At SQL Saturday #884 – Pensacola, I dropped into Rodney Ladrum’s session on Azure Databricks (ADB) and the Traditional DBA. I had heard a bit about Databricks, and read a little, but I didn’t really know much more than a rough overview. I’ve heard quite a bit from Microsoft about running Databricks notebooks, but I didn’t necessarily know what that meant.
I was hoping to learn a bit, and I did. This wasn’t really a Databricks session, but a look at how you might need to manage and work with Databricks as a DBA. This assumes that there are data scientists or other data engineers that need to work with and process data, choosing to do so with R, Python, or Scala, but wanting to use Databricks notebooks.
I need to learn more, and stumbled on 30 days of Databricks. I can’t get to that right now, but I added a subscription to remind me to come back. Between Rodney’s session showing me the basics of working with this in Azure and the intro video, I know a tiny bit about the technology.

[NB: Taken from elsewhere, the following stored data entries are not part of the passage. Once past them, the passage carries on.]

Cd 4.126 9.562 6.782
Cd 8.216 9.582 6.811
Cd 2.061 13.095 6.821
Cd 10.294 13.185 6.815
Cd 8.27 16.735 6.765
Cd 4.184 16.765 6.818
Cd 10.33 20.268 6.81
S 12.414 9.562 9.045
S 6.198 5.973 9.28
S 4.129 9.563 9.329
S 6.2 13.15 9.28
S 8.275 16.736 9.316
S 12.42 16.74 9.282
S 2.068 5.994 9.354
S 8.248 9.563 9.354
S 2.069 13.133 9.363
S 10.334 13.168 9.358
S 4.148 16.738 9.359
S 10.335 20.309 9.353
Cd 1.998 1.221 9.931
Cd 10.394 8.398 9.923
Cd 12.419 11.892 9.926
Cd 4.141 4.785 10.128
Cd 8.24 4.771 10.142
Cd 8.258 11.964 10.129
Cd 6.223 15.517 10.146
Cd 10.361 15.575 10.149
Cd 12.416 19.114 10.13
Cd 6.18 8.337 10.161
Cd 2.044 8.396 10.163
Cd 4.165 11.951 10.163
S 1.726 1.377 12.578
S 10.66 8.552 12.568
S 12.413 11.584 12.572
S 4.12 4.78 12.666
S 8.311 4.828 12.685
S 2.036 8.306 12.699
S 6.267 8.377 12.697
S 4.078 12.008 12.699
S 8.262 11.957 12.667
S 10.367 15.48 12.688
S 6.136 15.559 12.688
S 12.409 19.128 12.668
P 12.41 9.566 13.463
Cd 8.276 16.74 13.465

A periodic cell (Cd47PS48, charge +2, atomic moments summing to 0.7 μB), relaxed in r2SCAN+rVV10:
96
Lattice="0 0 13.4722 12.4308 7.1769 0 0 14.3539 0" pbc="T T T"
Cd 4.122 2.454 0.038
Cd 2.115 5.938 0.036
Cd 6.227 5.985 0.011
Cd 8.277 9.632 0.038
Cd 1.998 13.117 0.04
Cd 10.293 13.107 0.039
Cd 6.179 13.169 0.012
Cd 12.417 16.711 0.011
Cd 10.409 20.301 0.038
S -0.001 2.39 2.503
S 4.127 2.394 2.539
S 2.062 5.965 2.537
S 6.216 5.981 2.536
S 10.365 5.991 2.539
S 4.14 9.568 2.512
S 8.3 9.569 2.538
S 10.361 13.14 2.539
S 2.059 13.17 2.539
S 6.209 13.157 2.537
S 8.285 16.743 2.513
S 12.426 16.742 2.536
Cd 4.155 4.794 3.384
Cd 2.074 8.378 3.365
Cd 6.204 8.374 3.366
Cd 10.344 8.364 3.385
Cd 4.141 11.951 3.367
Cd 8.268 11.967 3.385
Cd 12.428 11.978 3.388
Cd 2.087 15.541 3.388
Cd 6.222 15.551 3.367
Cd 10.349 15.553 3.367
Cd 8.283 19.127 3.366
Cd 12.428 19.121 3.386
S 4.143 4.786 5.914
S 2.07 8.368 5.897
S 6.206 8.376 5.898
S 10.33 8.356 5.903
S 4.131 11.954 5.9
S 8.274 11.962 5.915
S 12.424 11.979 5.904
S 2.084 15.536 5.905
S 10.345 15.544 5.899
S 6.209 15.553 5.899
S 8.285 19.128 5.899
S 12.425 19.128 5.916
Cd 12.421 9.563 6.598
Cd 4.154 2.399 6.73
Cd 2.08 5.988 6.729
Cd 6.223 5.985 6.72
Cd 4.135 9.566 6.734
Cd 8.262 9.574 6.731
Cd 2.066 13.137 6.733
Cd 6.194 13.162 6.722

Databricks is a company and a way of managing and running Spark analysis. Apache Spark is an open source project that implements an analytics engine. However, it’s complex to run, so Datarbricks (the platform) is used to make this easier. Azure Databricks is an implementation of what Databricks sells, under license I assume.
I know a little more, as there are notebooks that can be executed under the Databricks engine, and the code in here can be bash, R, Python, Scala, probably something else.
That’s my start. I’ll learn more over time. If I find time.